Charles F. Lummis

Author

  • Born: March 1, 1859
  • Birthplace: Lynn, Massachusetts
  • Died: November 25, 1928
  • Place of death: Los Angeles, California

Biography

Charles F. Lummis was born on March 1, 1859, in Lynn, Massachusetts. His mother died when he was two. Lummis was a sickly child, and received most of his education at home, tutored by his schoolmaster father. He attended Harvard University, but dropped out before graduating. In 1880, he was married to Mary Dorothea Rhodes and the couple relocated to her hometown in Ohio. From 1882 to 1884, he was editor of the Scioto Gazettein Chillicothe, Ohio.

89872834-75432.jpg

In 1884, Lummis was offered a position with the Los Angeles Daily Times, and he decided to walk from Cincinnati, Ohio, to Los Angeles, California, sending accounts of his travels as dispatches to both the Gazette and the Times. He took a rather circuitous route from Ohio to Los Angeles, claiming he covered 3,507 miles in 143 days. His story of this trip was later recounted in his book, A Tramp Across the Continent. In 1885, he became city editor of the Times, a position he held until 1887, when he was partially paralyzed by a stroke.

His recovery from the stroke was slow and during this five- year period, Lummis lived on a ranch in New Mexico. He lived among the Native American peoples near Isleta, and became fluent in the native language. He grew familiar with the stories and customs of the Native American people and became intensely devoted to the cause of the Native Americans. Lummis was invited to Washington, D.C., to brief President Theodore Roosevelt on issues concerning Native Americans, and he is widely considered to have been a strong influence on Roosevelt’s views and policies regarding the Western tribes.

Lummis was considered something of a character. He affected a Spanish persona, wearing a corduroy suit, a red Navajo sash, and a wide sombrero. He was known to be a workaholic, and he produced a long list of books, articles, short stories, poems, and other works, almost all of which are based on his experiences in the American West. He was also rather scandalous for the age, having been married three times and having engaged in fairly public extramarital affairs.

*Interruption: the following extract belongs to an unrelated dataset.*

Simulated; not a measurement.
{"formula": "Sr3CoIrO6", "space_group": "C2/c", "property": "lattice thermal conductivity", "of": {"temperature_K": 300}, "method": {"name": "the phonons' Boltzmann equation by relaxation times, with three-phonon and isotope scattering but none by spins, and wave-like tunnelling between branches, on forces from r²SCAN+U", "program": "The DFT code and phono3py 4.13, with our own scripts for the force constants", "known_error": "In our tests near 300 K, some in PBEsol, crystals that were too anharmonic for this method or had imaginary modes came out at 0.3 to 4 times the measured value."}, "notes": ["Co and Ir are ordered here on sites with like surroundings, over which a real sample may mix them at random. The conductivity is the ordered model's. Scattering by disorder is left out, so the disordered alloy's may be several times lower, above all where it mixes unlike masses.", "The forces are those of the ferromagnetic state that was calculated, at 0 K. Heat that the spins carry is left out, and so is their scattering of phonons. That scattering would lower the lattice's part, above all where the spins are disordered. In our test at 300 K, MnF₂, MnO and MnTe, and NiO and Fe₂O₃ with a U, came out at 0.7 to 1.4 times their measured conductivities, but Cr₂O₃ at 3.4 times.", "An element's sites are numbered in the order in which the structure lists them.", "Wavevectors q are in the reciprocal axes of the conventional cell.", "The values leave out spin–orbit coupling.", "The remaining notes are on the crystal's structure and ground state.", "The magnetic orders were compared without spin–orbit coupling, which is strong on Ir, and can change which is lowest.", "r²SCAN+U can choose the wrong magnetic order, or give one to a crystal that really has none.", "With a U, an order of the d orbitals can distort a crystal far more than it really does."], "caution": "Some of these results are doubtful; see the notes after them.", "values": {"conductivity_W_per_m_K": null}, "structure": {"cell": {"a": 9.39, "b": 9.62, "c": 6.605, "beta": 93.19}, "sites": [["Sr", "4e", 0, 0.113, 0.25], ["Sr", "8f", 0.1822, 0.4308, 0.3826], ["Co", "4e", 0, 0.7436, 0.25], ["Ir", "4c", 0.25, 0.25, 0], ["O", "8f", 0.0564, 0.3453, 0.0289], ["O", "8f", 0.1267, 0.0889, 0.9073], ["O", "8f", 0.2289, 0.3189, 0.7141]], "relaxed_in": "r²SCAN+U (U = 2.3 eV on Co)", "starting_structure": "a calculated one from the Materials Cloud three-dimensional crystals database, as copied in the data set Massive Atomic Diversity"}, "ground_state": {"method": "r²SCAN+U", "program": "dft", "energy_above_hull_meV_per_atom": 0, "magnetic_order": "ferromagnetic", "kind_of_order_is_decided_in_this_method": false}, "notes_on_the_results": {"notes": ["The conductivity isn't settled, since the fitted force constants give imaginary phonons, among them one of 14i cm⁻¹ at the zone-boundary point q = (1, 0, 0) (in the Brillouin zone of C2/c), with 50% of its kinetic energy on O (28% on O2 and 17% on O3), 27% on Co and 23% on Sr (15% on Sr2), so the crystal may be unstable at 0 K in this method, though the error from the fit or the k-points can be as large in a soft mode.", "With the imaginary modes simply left out, phono3py gives 2.2 W/(m K) at 300 K, as a mean over directions, with principal values from 1.8 to 2.8. That is by relaxation times and tunnelling, and without four-phonon scattering. It may be far off, and counts as no value. In our test in DFT, five real crystals with modes of up to 110i cm⁻¹ came out at 0.3 to 1.9 times their measured conductivities.", "A separate calculation of its harmonic spectrum, by frozen waves, found no imaginary mode at its own wavevectors.", "The remaining notes are on the crystal's structure and ground state.", "The crystal's relaxation began in space group R-3c with 22 atoms in the primitive cell, and didn't keep that symmetry.", "The magnetic order is undecided, since the lowest states are too close to rank with confidence.", "The crystal has moments on Ir, which has no U, and in our tests on such compounds the gap in r²SCAN+U was typically a third of HSE06's."]}, "run_times": {"this_property": ["Drawing of randomly displaced supercells: 3 s on 4 vCPUs (AMD EPYC).", "r²SCAN+U single point, 74 runs (spin-polarised): from 2.5 min (66 atoms, 24 k-points) to 58 min (110 atoms, 16 k-points) on 16 vCPUs, summing to 9.2 h.", "PBEsol+U single point, 4 runs (22 atoms, spin-polarised): from 14 s (16 k-points, light settings) to 21 s (32 k-points) on 4 vCPUs (AMD EPYC), summing to 69 s.", "PBEsol+U single point (22 atoms, 128 k-points, spin-polarised): 18 s on 16 vCPUs (AMD EPYC).", "PBEsol+U search for the lowest filling of the orbitals, 2 runs (22 atoms, 12 k-points, spin-polarised, light settings): 11 s to 1.9 min each on 4 vCPUs (AMD EPYC).", "PBEsol+U relaxation, 2 runs (22 atoms, spin-polarised): 22 s (128 k-points, 2 steps) and 33 s (75 k-points, 8 steps) on 16 vCPUs (AMD EPYC).", "PBEsol+U single point with band energies, 2 runs (22 atoms, 128 k-points, spin-polarised): 36 s (bands at 114 k-points) and 57 s (bands at 29 k-points) on 16 vCPUs.", "PBEsol+U DFPT permittivity and Born charges with their ground state (22 atoms, 128 k-points, 128-point k-mesh for the field's response in a reduced basis, spin-polarised): 5.7 min on 32 vCPUs (AMD EPYC).", "phono3py, harmonic phonons, after a fit of force constants to given forces (22 atoms, 250 q-points): 2.2 min on 16 vCPUs (Intel Xeon).", "phono3py, phonon Boltzmann transport by relaxation times with three-phonon scattering, after a fit of force constants to given forces (22 atoms, 250 q-points): 3.8 min on 16 vCPUs (Intel Xeon).", "Together these used 152 vCPU-hours."]}}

His contributions to the literature and history of the American West are considerable. Later writers would call his prose style “flamboyant, vulgar, and repetitive,” but he wrote of a land that was quickly disappearing, and his accounts have been of considerable value to students of the West and Southwest. He cofounded a group called the Landmarks Club in 1895, and worked tirelessly to preserve such culturally significant sites as the Spanish missions in California. He is particularly credited with the preservation of the mission at San Juan Capistrano. Lummis was a larger-than-life character who both personified and helped preserve memories and landmarks of the American West.